Day 7
At the beginning of this trip, Andrew asked if
I wanted to do any travel to tourist places (other than the Great Wall, which
we'll go to a week from today). I told him I mainly wanted to see what living
in China, in his city, was really like. Well, today I found out to a new level
what authentic life in China really means.
Today was shopping day. In the morning I
ventured out ALONE for the first time. Here I am, in my fifties, and I felt
very successful for walking to the edge of the campus, crossing the street, and
buying two bottles of water.
Lady on the street
The scene is a riot of colorful sights and
sounds. There are people everywhere. Taxis and scooters and cars everywhere.

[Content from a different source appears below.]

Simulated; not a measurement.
{"formula": "FeRu4Ga3", "space_group": "I4/mmm", "property": "relaxed structure and formation energy", "method": {"name": "r²SCAN", "program": "dft", "known_error": "On magnetic metals in our tests, it missed measured formation enthalpies by 0.08 eV per atom and volumes by 2% on average. Its competing phases and elements may have used any of our builds. Put on one zero, their energies agreed within 0.13 meV per atom in nine of ten, but about one magnetic run in fifty ended in another state."}, "notes": ["A learned potential took the relaxation's first steps, and DFT finished it. No distortion of lower symmetry was looked for, except any that an order of spins or orbitals brings, so the crystal may be unstable against one.", "The hull is built from a list of measured and predicted phases of these elements, in the same method. Most of those were relaxed by a learned potential and then loosely by DFT, which in a few left the potential's cell as it was.", "In our tests the cohesive energies of 22 transition metals missed by 0.4 eV per atom on average, and a compound carries its elements' errors in proportion.", "The states at the Fermi level are averaged over about 0.1 eV.", "A label such as Ga1 counts that element's sites, in the structure's order.", "Our list of phases has no other structure of this formula, so none was compared.", "r²SCAN puts the magnetic metals Cr, Fe and Co too low in energy beside many of their compounds, so one that has been made can seem unstable, most of all where that element is among its competing phases. In our tests, the formation energies of CoSb, Co₂P, Zr₂Co, HfCo₂, FeGe, FeSi and Cr₃Si lay about 0.1 to 0.2 eV per atom above measured ones, but those of Pt's alloys with Cr or Fe (CrPt₃, FePt, FePt₃ and Fe₃Pt) lay about as far below.", "r²SCAN can give a metal moments that are too large, or that the real one lacks, and can choose the wrong order."], "structure": {"cell": {"a": 4.218, "c": 11.968}, "sites": [["Fe", "2a", 0, 0, 0], ["Ru", "8g", 0, 0.5, 0.1239], ["Ga", "2b", 0, 0, 0.5], ["Ga", "4e", 0, 0, 0.2494]], "relaxed_in": "r²SCAN", "before_relaxation": {"source": "a guess, made by putting other elements into another crystal's structure, and relaxing or resizing it with learned potentials", "space_group": "I4/mmm", "cell": {"a": 4.229, "c": 11.958}, "sites": [["Fe", "2a", 0, 0, 0], ["Ru", "8g", 0, 0.5, 0.1247], ["Ga", "2b", 0, 0, 0.5], ["Ga", "4e", 0, 0, 0.2496]]}}, "values": {"formation_energy_eV_per_atom": -0.28, "energy_above_hull_meV_per_atom": 0, "cohesive_energy_eV_per_atom": 5.08, "band_gap_eV": 0.0, "states_at_fermi_level_per_eV_per_atom": 0.7, "unenhanced_sommerfeld_coefficient_mJ_per_K2_per_mol_of_atoms": 1.65, "density_g_per_cm3": 10.44, "volume_Å3_per_atom": 13.31, "magnetic_order": "antiferromagnetic", "kind_of_order_is_decided_in_this_method": true, "net_moment_μB_per_formula_unit": 0.0, "dimensions_of_bonding": 3, "is_polar": false, "nearest_neighbours_Å": {"Fe–Ru": 2.58, "Ru–Ga": 2.58}, "neighbours": {"Fe": "8 Ru at 2.58 Å and 6 Ga at 2.98 Å", "Ru": "2 Fe at 2.58 Å, 6 Ga (2 at 2.58, 2 at 2.59 and 2 at 2.60 Å) and 6 Ru (1 at 2.97, 4 at 2.98 and 1 at 3.02 Å)", "Ga1": "8 Ru at 2.58 Å, 4 Fe at 2.98 Å and 2 Ga at 3.00 Å", "Ga2": "8 Ru (4 at 2.59 and 4 at 2.60 Å), 5 Ga (4 at 2.98 and 1 at 3.00 Å) and 1 Fe at 2.98 Å"}, "lowest_mixture_of_other_formulas": [{"formula": "Ru2FeGa", "space_group": "Fm-3m", "share_of_atoms": 0.5, "formation_energy_eV_per_atom": -0.226, "structure_is_from": "the Materials Project"}, {"formula": "RuGa2", "space_group": "Fddd", "share_of_atoms": 0.375, "formation_energy_eV_per_atom": -0.439, "structure_is_from": "the Materials Project"}, {"formula": "Ru", "share_of_atoms": 0.125}], "energy_above_that_mixture_meV_per_atom": -3}, "notes_on_the_results": {"notes": ["The formation energy is relative to ferromagnetic bcc Fe, hcp Ru and α-Ga.", "The relaxed crystal is itself among the listed phases, one built by analogy with a form of MnRu₄Ga₃."]}, "run_times": {"relaxation_and_ground_state": ["The learned potential PET-OMat, first guess at the structure, which DFT may not use (8 atoms): 13 s on 4 vCPUs (AMD EPYC).", "r²SCAN single point (8 atoms, 100 k-points, spin-polarised): 10 s on 4 vCPUs (AMD EPYC).", "r²SCAN relaxation (8 atoms, 400 k-points, spin-polarised, 4 steps): 12 s on 16 vCPUs (AMD EPYC).", "r²SCAN single point, 5 runs: from 7 s (8 atoms, 400 k-points, light settings) to 24 s (16 atoms, 200 k-points, spin-polarised, light settings) on 4 vCPUs (AMD EPYC), summing to 80 s.", "r²SCAN single point, 4 runs (16 atoms, spin-polarised): from 11 s (200 k-points, light settings) to 30 s (480 k-points) on 16 vCPUs (AMD EPYC), summing to 78 s.", "r²SCAN relaxation (16 atoms, 200 k-points, spin-polarised, 4 steps): 22 s on 16 vCPUs (AMD EPYC).", "r²SCAN single point with band energies (16 atoms, 480 k-points, bands at 285 k-points, spin-polarised): 66 s on 16 vCPUs (AMD EPYC).", "Together these used 54 vCPU-minutes."]}}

Honking sounds and boom boxes and children crying everywhere. Street vendors, selling
fruit and and cell phones and clothing and all kinds of cooked food,
everywhere. Trash and mud everywhere. Smells of food and old grease and
garbage, everywhere. It is an assault on the senses. Everywhere.
Street Scene
I've learned to fix a continuous smile on
every person I pass. They don't quite know what to make of it. Most give me a
passing glance, and then, when they see I'm still smiling, give hesitant smiles
in return. Not all, but some. I've tried to say "Ni hao" (hello) a
few times. Many times it is returned, but a couple of old men looked at me as
if I were crazy. Maybe I had the tones wrong and said something really bad
without knowing it.
I can only shop alone at places where there is
no bartering. The money is the yuan, worth about a sixth of a dollar. I also
went to the Memory Bread store and asked for one cookie that looked like it had
molasses in it. The man put four in a bag and was reaching for more when I got
him to stop. When I got back to the apartment, Andrew said "It probably
doesn't taste very good." He was right.
How about this flavor--at the import store
In the afternoon we rode a three-wheeled
scooter taxi to the Metro, which is the import store. Only about a fifth of the
items were actually imported, but it was SO nice to see bars of cheese and Jif
peanut butter and Del Monte spaghetti sauce and Barilla pasta, mixed in among
the soya flour and frozen dim sum (dumplings) and hundreds of items that I have
no idea what they are because I have no idea what the language on the package
is saying.
After checking out (the receipt was printed on
a full-size sheet of dot matrix printer paper, complete with the little holes
on the side that the clerk had to tear off), we walked out--into a pouring
rain--and the only taxi in sight refused us. We had to cross a huge street, and
still no taxis. The roads are not built with a slight slope like in the States,
so all the water pools on the road. We were both soaked; however, my chivalrous
son got the worst of it because he gallantly let me use the one small umbrella
we had.
After about ten minutes of standing in the
pouring rain, we finally hailed a taxi, sharing a fare with somebody else. We
were let out at our corner and had to step through about a foot of water to get
to the (muddy) sidewalk. And then we walked home, through drizzle and puddles
and mud.
Andrew then said to me, "You wanted
authentic. This is it."
Fortunately, today the sun is out. My shoes
are drying. And this morning I walked, alone, all the way up the hill to the
place that is "the closest thing to a grocery store." I bought 106.20
yuan worth of items. Paid my own bill and bagged my own groceries. Walked back,
dodging the leftover mud and the piles of trash and the cars parked on the
sidewalks, and smiling at the people walking every direction.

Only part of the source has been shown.